In The Life of Permafrost, Pey-yi Chu constructs a dialectical metaphor of life stages to narrate the history of permafrost. This book expertly and clearly explicates a deep and sustained tension in whether permafrost is best defined as a physical substance/structure or as part of a systems approach (something that occurs in a zone in which particular conditions are met). Chu skillfully traces the scientific, personal, institutional, and political conflicts that shaped the scientific controversy over permafrost from its first scientific, albeit ambiguous, description in an 1843 treatise by Karl Ernst von Baer, to the decision, by Soviet and American scientists engaged in international cooperation during the 1950s, to avoid unresolved scientific questions and continue to refer to this phenomenon as vechnaia merzlota or permafrost, despite the weaknesses of this term (it is neither frost nor permanent). Ultimately, Chu’s analysis shows that the sustained controversies were not merely a historical consequence of Baer’s nomenclature, nor merely a question of semantics, nor contingencies of politics, personalities, or ideological dictates, although all of the above contributed to the unresolved problems in the scientific discourse. The Life of Permafrost presents a model for how historians can connect historical research to relevant contemporary issues. Analyzing permafrost turns out to depend on a range of critical yet typically tacit assumptions on matters such as “what one understands the purpose of science to be’ and ‘how one regards the human life span as a reference point in the naming of Nature’s phenomena.” Further, this creative history evokes reflection about nuance. Even academics, prone to fetishize nuance, recognize that to teach and to communicate always requires some element of simplification and essentialization. The troubled history of permafrost gives pause without offering up pat answers to the question of what amount of nuance is appropriate under which circumstances.

Co-Winner: Greg Afinogenov
Title: Spies and Scholars: Chinese Secrets and Imperial Russia’s Quest for World Power (Harvard University Press).

In this erudite history, Greg Afinogenov traces the history of Russo-China relations from the seventeenth century to the annexation of the Amur region by Russia in the mid-nineteenth century through the lens of knowledge production. In a borderland region where Russia’s military means to project power was quite limited, intelligence about the environment and the Chinese speakers who inhabited it assumed a special significance. Using the conceptual framework of “knowledge regime,” which highlights the contingency of network theory while accounting for the role of state institutions, Afinogenov guides us through a rich ecosystem of knowledge production in which some intelligence was promoted while other secrets died on the vine.
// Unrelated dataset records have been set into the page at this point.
{"formula": "LiAuTe", "sg": "Cmcm, No. 63", "xc": "HSE06", "computed smallest direct gap [eV]": 2.57}
{"formula": "UOI4", "sg": "I4/m, No. 87", "xc": "r2SCAN", "best-axis power factor S²σ at optimal electron doping at 600 K for a relaxation time of 10 fs [μW/(cm K²)]": 13.1, "peak thermoelectric power factor (PF) for holes along the most favourable axis at 600 K with a constant relaxation time of 10 fs [μW/(cm K²)]": 27.2, "inertial (conductivity) effective mass at 600 K with 10²⁰ electrons/cm³ [m0]": 12.46, "transport effective mass of holes for p = 10²⁰ cm⁻³ at 600 K [m0]": 1.56, "two-signed Seebeck coefficient S (T = 600 K) [μV K⁻¹]": -133}
{"formula": "Hg4TaCl6", "sg": "Cmcm", "xc": "r²SCAN+rVV10", "magnetic moment [μB/atom]": 0.00}
{"formula": "LaScS3", "sg": "Cmcm, No. 63", "case": "start: r²SCAN", "xc": "G0W0 from r²SCAN", "min. E_g^dir (G0W0, r2SCAN start) [eV]": 2.17, "G₀W₀/r²SCAN gap difference E_g(direct) − E_g(fundamental) [eV]": 0.45}
{"formula": "BaSn2(BO3)2", "sg": "P-3, No. 147", "xc": "r2SCAN", "formation energy from the elements [eV per atom]": -2.34}
{"formula": "AgInTeS", "sg": "I212121, No. 24", "xc": "r²SCAN+rVV10", "magnetic moment [μB/atom]": 0.00}
{"formula": "cubic perovskite sodium antimonate", "xc": "r2SCAN", "static dielectric constant κ": 27.4}
{"formula": "BaCo2P2", "sg": "I4/mmm", "xc": "r²SCAN+rVV10", "remark": "the magnetic order is undecided", "magnetic moment [μB/atom]": 0.20}
{"formula": "K2HgSnTe4", "sg": "I-42m, No. 121", "xc": "r²SCAN+rVV10 with independent particles and HSE06's gap", "IPA optical dielectric constant": 8.32, "variation of the optical absorption onset with polarisation [eV]": 0.44, "theoretical maximum solar cell efficiency for a film 500 nm thick [%]": 20.2, "α(589 nm) [per μm]": 10.69}
{"formula": "3R-gallium selenide", "expt.": "GaSe (hexagonal, layered): density 5.03 g/cm³", "xc": "r2SCAN", "calculated density [g/cm^3]": 4.80, "decomposition energy ΔE_d (compound minus competing phases) [meV per atom]": -95, "cohesive energy (E_coh) [eV per atom]": 3.38}
{"formula": "dicalcium silicide (Ca2Si)", "sg": "Fm-3m, No. 225", "expt.": "Ca2Si (Pnma): refractive index 3.53 (film, transmission and reflection spectra)", "xc": "HSE06, of the electrons alone, at long wavelengths", "birefringence Δn": 0.000, "refr. index": 3.040}
{"formula": "KThSe4", "sg": "Cmmm, No. 65", "xc": "r²SCAN+rVV10", "computed VBM–CBM gap [eV]": 0.00}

Alongside the intelligence reports that diplomats transmitted and the hybrid texts produced by seventeenth-century “authors,” Afinogenov shows us how institutions such as the Russian Ecclesiastical Mission and private economic entrepreneurs generated knowledge that often reflected their own agendas and priorities. By retracing the careers of lowly clerks, students, priests, diplomats, nobles, military men, spies, and grifters through various institutions, Spies and Scholars demonstrates that the creation of knowledge occurred within a variety of social hierarchies and institutions. Personalities and institutional logics are often in tension in this history that charts the ultimate ascendancy of academic over bureaucratic knowledge. Afinogenov effectively remaps our understanding of intelligence (produced by bureaucratic institutions of state) and knowledge (which came to reside in academic institutions) in a compellingly conceptualized, crisply narrated history that ought to join a list of seminal works on empire in the Russian context. His simultaneous command of small details, local events and the global context of geopolitical competition make it a rewarding read and impressive scholarly achievement.